We first need a version of the fundamental theorem.

Lemma 4 Let {\gamma} be a contour in {K} of length {|\gamma|}. Then

\displaystyle f'(\gamma(1)) = f'(\gamma(0)) \left(\frac{\gamma(1) - \mu}{\gamma(0) - \mu}\right)^{n - 1} e^{O(n) |\gamma| \sigma^2}.

Proof: Our bounds on {|z - \zeta|} imply that we can take the Taylor expansion

\displaystyle \frac{1}{z - \zeta} = \frac{1}{z - \mu} + \frac{\zeta - \mu}{(z - \mu)^2} + O(|\zeta - \mu|^2)

of {\zeta} in terms of {\mu}, which is uniform in {\zeta}. Taking expectations preserves the constant term (since it doesn’t depend on {\zeta}), kills the linear term, and replaces the quadratic term with a {\sigma^2}, thus

\displaystyle s_\zeta(z) = \frac{1}{z - \mu} + O(\sigma^2).

At the start of this series we showed

\displaystyle f'(\gamma(1)) = f'(\gamma(0)) \exp\left((n-1)\int_\gamma s_\zeta(z) ~dz\right).

Plugging in the Taylor expansion of {s_\zeta} we get

\displaystyle f'(\gamma(1)) = f'(\gamma(0)) \exp\left((n-1)\int_\gamma \frac{dz}{z - \zeta}\right) e^{O(n) |\gamma| \sigma^2}.

Simplifying the integral we get

\displaystyle \exp\left((n-1)\int_\gamma \frac{dz}{z - \zeta}\right) = \left(\frac{\gamma(1) - \mu}{\gamma(0) - \mu}\right)^{n - 1}

whence the claim. \Box

Lemma 5 Uniformly for {z,w \in K} one has

\displaystyle f'(w) = (1 + O(n|z - w|\sigma^2 e^{o(n|z - w|)})) \frac{(w - \mu)^{n-1}}{(z - \mu)^{n - 1}}f'(z).
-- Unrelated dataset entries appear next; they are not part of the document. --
DFT results

Within vdW-DF-cx, a (100) slab of Sc2Cr2CSi2 (C2/m) (film 8.5 angstroms in thickness) is found to have a density of states within about 0.2 eV of the Fermi level of 0.709 states/eV per atom, a spin polarisation near the Fermi level of 20.49 % and a largest spin moment on one atom of 2.957 μB.
A Fe dopant on a W site (FeW) in hexagonal tungsten disilicide (1 out of 9) was studied in PET-OMat-S (machine-learned potential), where its substitution energy equals 0.70 eV.
Neutral Ni on the Cr site (NiCr) in Cr2Ir9Ni (P4/mmm) (48-site supercell, all Δμ = 0 relative to the elemental phases) was studied in SOGGA11 (remark: doubtful: it includes the strain energy of another functional's geometry), where its defect formation energy equals 1.23 eV.
P substituting for O (5-fold site) in Ba2SrWO6 (C2/m) (1 in 24) was studied in hybrid DFT (HSE06), where its calculated widest gap near the Fermi level equals 1.437 eV, its calculated gap between filled and empty levels equals 1.437 eV, its net spin moment of the cell equals 1 μB and its largest spin moment on one atom equals 0.501 μB.
A Mn dopant on a Sn site (MnSn) in alpha-PbO2-type tin dioxide (25% Mn substitution) was studied in optB86b-vdW+U+SOC, where its net spin moment of the cell equals 2.999 μB, its largest spin moment on one atom equals 3.015 μB and its largest orbital moment on one atom, in size equals 0.024 μB.
Within MGGAC, the (11-20) surface of BaZn2Sb2 (P-3m1) (9.1 Å film) is found to have an ionization potential of 3.93 eV.
Within r2SCAN+SOC, a (10-10) slab of HfTaN2 (P-3m1) (film 5.2 angstroms in thickness) is found to have a surface energy of 1.67 J/m².
A sheet of NbTi2Te6 (C2/m) (1 layer) was studied in SevenNet-0 (machine-learned potential) (remark: doubtful: it includes the strain energy of another functional's geometry), where its energy of formation equals -0.65 eV per atom.
A (11-20) slab of AlBiS2 (R-3m) (film 8.7 angstroms in thickness) was studied in DFT-PBEsol, where its surface energy equals 0.60 J/m².
Within N12-SX, a (10-10) slab of MgTiN2 (R-3m) (film 3.5 angstroms in thickness) is found to have an ionization potential of 4.33 eV.
A Li dopant on a Cd site (LiCd) in tetragonal copper cadmium germanium selenide (1 out of 4) was studied in LAK, where its calculated widest gap near the Fermi level equals 0.672 eV and its calculated gap between filled and empty levels equals 0.000 eV. When undoped Cu2CdGeSe4 (α, stannite type, I-42m) is measured, the band gap is 1.29 eV.
Within rev-vdW-DF2, neutral Ca on the Y site (CaY) in SrCa2YSe4 (P2/m) (32-site supercell, all Δμ = 0 relative to the elemental phases) is found to have a defect formation energy of -0.68 eV.
A (110) slab of Hf5Ru4In (P4/mmm) (film 9.0 angstroms in thickness) was studied in hybrid DFT (HSE06), where its work function equals 4.37 eV.
Within DFT (LDA), the (100) surface of CsAg3Se2 (C2/m) (7.6 Å film) is found to have a calculated smallest direct gap of 0.422 eV.
Within r2SCAN+SOC, a (11-20) slab of CsClF6 (R-3) (film 7.9 angstroms in thickness) is found to have an electron affinity of 4.58 eV.
Cs2Li2TiSe4 (C222) was studied in MACE-MPA-0 (machine-learned potential), where its elastic Debye temperature equals 177.6 K.
Within MGGAC, the (11-20) surface of RhPd2In6 (P-3m1) (6.7 Å film) (remark: doubtful) is found to have a density of states within about 0.2 eV of the Fermi level of 0.494 states/eV per atom.
Within GAM, a neutral O interstitial in TlGeVCl6 (P312) (27-atom cell, from the pure elements) (remark: doubtful: it includes the strain energy of another functional's geometry) is found to have a defect formation energy of 0.77 eV.
The (110) surface of VGeO4 (I41md) (8.9 Å film) was studied in LDA+U, where its largest spin moment on one atom equals 1.046 μB.
Ba substituting for Sr in SrPdAgSi2 (I-4m2) (1 in 5) was studied in PET-OMAD-S (machine-learned potential), where its substitution energy equals 0.50 eV.
A (001) slab of CdTe (cadmium telluride) (Pnma) (film 11.5 angstroms in thickness) was studied in DFT-PBEsol, where its ionization potential equals 5.33 eV. Experimentally, CdTe (phase not stated) has an ionisation energy of 5.78 eV (p-type, quoted as hole affinity).
A (110) slab of Sc3TiIr4 (P4/mmm) (film 6.6 angstroms in thickness) was studied in hybrid DFT (HSE06), where its calculated band gap equals 0.00 eV.
ordered LiSr0.5Ca0.5MgSiN3 (C2) was studied in hybrid DFT (HSE06), where its volume equals 11.9 Å³ per atom.
Within DFT-PBEsol, a Ta dopant on a Zn site (TaZn) in chalcopyrite zinc tin arsenide (I-42d) (10% Ta substitution) is found to have a net spin moment of the cell of 1.081 μB and a largest spin moment on one atom of 0.403 μB.
YTiNbIr2 (I-4m2) was studied in DFT-PBEsol, where its volume equals 19.4 Å³ per atom.
Within hybrid DFT (HSE06), In6N5As (P31m) is found to have a calculated band gap of 0.36 eV.
Within DFT (r2SCAN), Sr substituting for Ba in Ba2Pt3ZnSi4 (C222) (1 in 6) is found to have a substitution energy of -0.45 eV.
A (110) slab of LiAlTe2 (lithium aluminum telluride) (I-42d) (film 15.7 angstroms in thickness) was studied in DFT (r2SCAN), where its electron affinity equals 3.41 eV.
Sr2NiCuP2 (P-6m2) was studied in rMS-RPBEl (remark: doubtful: it includes the strain energy of another functional's geometry), where its energy of formation equals -0.78 eV per atom.
ordered Cu3Zn0.5Cd0.5Sn2O6 (I4mm) was studied in rev-vdW-DF2, where its volume equals 14.5 Å³ per atom.
Within hybrid DFT (HSE06), a N dopant on a S site (NS) in SrTlSCl (R3m) (1 out of 7) (remark: doubtful) is found to have a calculated widest gap near the Fermi level of 1.712 eV.
Within PET-OMAD-S (machine-learned potential), LaPtAlSi2 (I4mm) (remark: without LO-TO splitting) is found to have a top optical phonon of 367 cm⁻¹.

Proof: Applying the previous two lemmata we get

\displaystyle f'(w) = e^{O(n|z - w|\sigma^2)} \frac{(w - \mu)^{n-1}}{(z - \mu)^{n - 1}}f'(z).

It remains to simplify

\displaystyle e^{O(n|z - w|\sigma^2)} = 1 + O(n|z - w|\sigma^2 e^{o(n|z - w|)}).

Taylor expanding {\exp} and using the self-similarity of the Taylor expansion we get

\displaystyle e^z = 1 + O(|z| e^{|z|})

which gives that bound. \Box

Lemma 6 Let {\varepsilon > 0}. Then

\displaystyle f(z) = f(0) + \frac{1 + O(\sigma^2)}{n} f'(z) (z - \mu) + O((\varepsilon + o(1))^n).

uniformly in {z \in K}.

Proof: We may assume that {\varepsilon} is small enough depending on {K}, since the constant in the big-{O} notation can depend on {K} as well, and {\varepsilon} only appears next to implied constants. Now given {z} we can find {\gamma} from {z} to {\partial B(0, \varepsilon)} which is always moving at a speed which is uniformly bounded from below and always moving in a direction towards the origin. Indeed, we can take {\gamma} to be a line segment which has been perturbed to miss the discrete set {T}, and possibly arced to miss {S_0} (say if {z} is far from {D(0, 1)}). By compactness of {K} we can choose the bounds on {\gamma} to be not just uniform in time but also in space (i.e. in {K}), and besides that {\gamma} is a curve through a compact set {K'} which misses {S}. Indeed, one can take {K'} to be a closed ball containing {K}, and then cut out small holes in {K'} around {T} and {S_0}, whose radii are bounded below since {K} is compact. Since the moments of {\zeta} are infinitesimal one has

\displaystyle \int_\gamma (w - \mu)^{n-1} ~dw = \frac{(z - \mu)^n}{n} - \frac{\varepsilon^n e^{in\theta}}{n} = \frac{(z - \mu)^n}{n} - O((\varepsilon + o(1))^n).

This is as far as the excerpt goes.